"If we can't find a use this summer," he said, "we will have to plan next winter to take it down."
The building has a long, deep history in Sandstone and many people are attached to it, even if they don't quite know what to do with it.
From any table inside Kitty's Corner Cafe, the old school takes up much of the view from the windows. "We have to save it," said diner Lois Langerud, who attended for all twelve grades. "It's the only pretty building in town."
"It's just a building," said waitress Belinda Woyak, who suggested turning it into a juvenile jail. "It's a shame to have something like that be destroyed. It's a shame to have it sitting there, too."
Noting that other towns have put restaurants and other businesses into their empty schools, she said, "It's just this town.
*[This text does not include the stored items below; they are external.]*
- Zn2GeSiN4 (P21), neutral Ge vacancy, Ge-rich: ML-r2SCAN meta-GGA defect formation energy 7.84 eV
- Mg₂Ca₂GeS₆ (#40), neutral Ca vacancy (VCa), Ca-rich chemical potentials: ML-r2SCAN+rVV10 defect formation energy 7.11 eV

{"formula": "Bi2 O5 Sn1", "sg": "Cmcm, #63", "xc": "ML-HSE", "estimated bandgap energy [eV]": 2.52}
{"formula": "Ge33S9Te58 glass", "xc": "ML-HSE", "remark": "a learned potential made the glass", "estimated energy gap excluding band tails [eV]": 1.32}
{"formula": "N6 Nb5", "sg": "P6_3/mcm, #193", "xc": "ML-r²SCAN", "formation enthalpy [eV per atom]": -1.26}
{"formula": "NaMgF3 (010)/AgInTe2 (001) interface", "xc": "ML-r²SCAN+rVV10 with HSE06 band edges", "valence band lineup (film measured from the substrate) [eV]": -4.38}
{"formula": "RuAl (110) contact to single-layer Bi2Se3", "xc": "ML-r²SCAN+rVV10", "unrelaxed work of separation W_sep [J m⁻²]": 3.25}
{"formula": "Sn3Se2S2", "sg": "C2/m", "xc": "ML-r²SCAN", "formation enthalpy [eV per atom]": -0.45}
{"formula": "F12 Lu3 O6 Sr2 Y3", "sg": "R3m, #160", "xc": "ML-r²SCAN", "estimated bandgap energy [eV]": 4.23}
{"formula": "Ca1 Pd2 Y1", "sg": "P4/mmm, #123", "xc": "ML-r²SCAN", "plasma energy [eV]": 5.72}
{"formula": "Ir2 Si1", "sg": "Fm-3m, #225", "case": "(110) face", "xc": "ML-r²SCAN", "surface energy σ [J m⁻²]": 2.24}
{"formula": "Ta2Si on β-Ga2O3(010)", "xc": "ML-r²SCAN with HSE06 band edges", "remark": "this method failed a lab check", "Schottky barrier height for electrons [eV]": 0.30}
{"formula": "Cu (copper)", "sg": "Fm-3m, #225", "case": "Pb in dilute solid solution", "xc": "ML-r²SCAN", "solution enthalpy referenced to the pure solute element [eV]": 1.61}
{"formula": "interface of In0.375Ga0.625As0.1875Sb0.8125 with In0.8125Al0.1875As on In0.25Al0.75Sb(001)", "xc": "ML-HSE06+SOC", "remark": "this method failed a lab check", "conduction band lineup (second layer measured from the first layer) [eV]": -0.27}
{"formula": "Bi1 Ge1 P1", "sg": "Pc, #7", "xc": "ML-HSE", "estimated bandgap energy [eV]": 0.00}
{"formula": "film of LaPt5 on InGaAs2 (001)", "xc": "ML-r²SCAN", "interface energy per unit area [J m⁻²]": 0.36}
{"formula": "W2Te9", "sg": "P-1", "case": "(10-1) surface", "xc": "an ML model of the study of adsorption in HSE06 (starting from r²SCAN+rVV10's structures)", "energy of adsorption of CO from the Heyd–Scuseria–Ernzerhof (HSE06) functional [eV]": -0.20}
{"formula": "Mg1 Se1 Te1", "sg": "Pmn2_1, #31", "case": "neutral missing selenium atom, in the selenium-rich limit", "xc": "ML-r²SCAN+rVV10", "E_form [eV]": 1.60}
GaScS3 [Pnma] was studied in ML-r2SCAN+rVV10, where its conduction-band effective mass equals 1.41 m0.
Within ML-r2SCAN+rVV10, InTe(111) on a Pd4Se(100) substrate (remark: this method failed a lab check) is found to have an ideal work of separation (W_sep) of 2.53 J/m².
Within ML-r2SCAN+rVV10 with HSE06 band edges, the Mo(110)–4H-structured SiC(11−20) interface is found to have a barrier height ΦBn of 1.40 eV.
the junction between SrSnO3 and CaHf0.5Sn0.5O3, strained to PbTiO3 (001) was studied in an ML model of a dielectric-dependent hybrid with spin–orbit coupling (remark: this method failed a lab check), where its valence-band edge of SrSnO3 above that of CaHf0.5Sn0.5O3 equals -0.10 eV.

They don't want to spend the money."
"All kinds of people step up to say, 'I want the building,'" said Griffith. "But they have no money or no experience... Any building like this you have to find a tenant who can keep the lights on." He is reservedly optimistic about Jack Allen. "Jack had a realistic plan. It makes sense to remake part of it as a school. It was built as a school."
The Harvest Christian principal is confident he can raise the necessary $3 million for rehabilitation, which he estimates will take two years. He said half the money will come from private donations and half from various state, federal or foundation grants.
"This building is loved by the community," said Allen, who also runs a Bible camp on nearby Grindstone Lake and has experience rehabbing old houses. "We've bought homes that were in worse shape."